Sin taxes hike looms

HARARE - Tobacco and alcohol consumers must brace for a price hike as government works towards ensuring that sin taxes fund a disability fund, Labour minister Paurina Mpariwa said.

Speaking on the sidelines of the 22nd Session of the ministerial Governing Board (GB) of the African Rehabilitation Institute (Ari), Mpariwa said the price policy is going to be used to reduce the damage caused by tobacco and alcohol.

“Sin taxes are taxes imposed on activities harmful to society.  Alcohol and tobacco are vices thus prime targets of heavy taxation,” Mpariwa said.

“We are going to adopt a levy system on tobacco and alcohol that will be aimed at controlling the intake of these products, and at the same time contributing towards the welfare of the disabled,” said Mpariwa.

“We know that alcohol and tobacco multinational companies are going to protest, but we are ready for them as this has been implemented elsewhere,” the minister said.

“This tax price policy is coming. If other countries have done it for the greater good, why can’t we,” the outspoken minister said.

African Rehabilitation Institute East African Regional Office African Union (AU) regional director, Joseph Learamo said a legal framework is vital for the development.

“In African countries, abuse of funds is inevitable and to make sure the proceeds go to the intended beneficiaries, governments must see to it that a legal framework is in place to keep a system of checks and balances,” Learamo said.

▸ WHAT YOU SHOULD DO:
According to the article on sin taxes, what does Joseph Learamo say governments must have in place to keep a system of checks and balances?

▸ RECORDED INFORMATION:
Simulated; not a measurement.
{"formula": "CsLiUTe3", "space_group": "Cmcm", "property": "electric field gradients and quadrupole couplings", "method": {"name": "r²SCAN+rVV10", "program": "dft", "known_error": "In our tests on 74 crystals, none a known magnet or with a U, 83 quadrupole couplings lay typically 10% from the measured ones, but small ones can be far off, and in four salts with nearly degenerate d orbitals Fe's Mössbauer splittings were mostly 1.6 to 3 times too large."}, "notes": ["The gradients are for atoms at rest. Vzz is the tensor's principal value of largest size. A coupling is the size of eQVzz/h, for the isotope's tabulated quadrupole moment Q (Stone, IAEA, INDC(NDS)-0833, 2021). A site's number counts its element's sites in the structure's order.", "Spin–orbit coupling is left out, which can move the gradients at and beside U and Te. In our tests it moved some heavy elements' by next to nothing, and Bi's in Bi₂Se₃ by over half.", "The gradients are those of the magnetic state, whose order, uneven filling of the orbitals or slight distortion can give a site a gradient or an asymmetry that the structure's symmetry forbids. Where it makes a site's atoms differ, the largest is given. An NQR line leaves out the hyperfine field of that order, which would split it.", "The remaining notes are on the crystal's structure and ground state.", "A partly filled 5f shell has several states in r²SCAN, and a calculation can end in one that is up to 0.1 eV per atom above the lowest, with another gap and another ranking of the magnetic orders.", "The ground state's moments on uranium are the spins alone, without the orbital moments that spin–orbit coupling brings. The real moments on uranium, and their order, may be quite different, or they may vanish.", "With spin–orbit coupling a gap in r²SCAN+rVV10 is usually too narrow, so it needn't be nearer the real one than the gap without.", "r²SCAN+rVV10 can choose the wrong magnetic order, or give one to a crystal that really has none."], "caution": "Some of these results are doubtful; see the notes after them.", "values": {"sites": {"Cs": {"Vzz_1e21_V_per_m2": 3.85, "asymmetry": 0.0, "isotope": "133Cs", "quadrupole_coupling_size_MHz": 0.32, "highest_NQR_line_MHz": 0.068}, "Li": {"Vzz_1e21_V_per_m2": -0.041, "asymmetry": 0.87, "Vzz_axis": "along c", "isotope": "7Li", "quadrupole_coupling_size_MHz": 0.039, "highest_NQR_line_MHz": 0.022}, "U": {"Vzz_1e21_V_per_m2": null}, "Te1": {"Vzz_1e21_V_per_m2": -2.86, "asymmetry": 0.58}, "Te2": {"Vzz_1e21_V_per_m2": -1.21, "asymmetry": 0.06}}}, "structure": {"cell": {"a": 4.556, "b": 16.108, "c": 11.783}, "sites": [["Cs", "4c", 0, 0.2571, 0.25], ["Li", "4c", 0, 0.5404, 0.25], ["U", "4a", 0, 0, 0], ["Te", "4c", 0, 0.9463, 0.25], ["Te", "8f", 0, 0.3757, 0.5465]], "relaxed_in": "r²SCAN+rVV10", "starting_structure": "a guess, made by putting other elements into another crystal's structure, and relaxing or resizing it with learned potentials"}, "ground_state": {"method": "r²SCAN+rVV10", "program": "dft", "energy_above_hull_meV_per_atom": 0, "magnetic_order": "ferromagnetic", "kind_of_order_is_decided_in_this_method": false}, "notes_on_the_results": {"notes": ["In 10²¹ V/m², Vzz comes out as +12.3 (asymmetry 0.32) at U. That isn't given as a value, since the f shell may be partly filled, and this calculation can't be relied on for which of its orbitals are filled.", "Where the asymmetry is near 1, Vzz's sign and axis say little.", "The remaining notes are on the crystal's structure and ground state.", "The magnetic order is undecided, since an order that lay near or below parallel spins in rougher runs has no final run on this structure.", "The gap depends on the magnetic order: on the k-points of the final runs in r²SCAN+rVV10, an order with opposed spins at +6.0 meV per U has a gap about 0.4 eV wider than the given order's. Relaxing the crystal in its magnetic order failed or led to another order, so its structure is not its own minimum.", "A distortion to a lower symmetry shifts atoms by up to 0.01 Å, which is averaged out in the structure that is given.", "In r²SCAN+rVV10, a gap as narrow as this crystal's is often half the real one, or less."]}, "run_times": {"this_property": ["r²SCAN+rVV10 single point with electric field gradients (24 atoms, 144 k-points, spin-polarised): 13 min on 16 vCPUs (Intel Xeon)."]}}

▸ RESPONSE AREA:
A legal framework.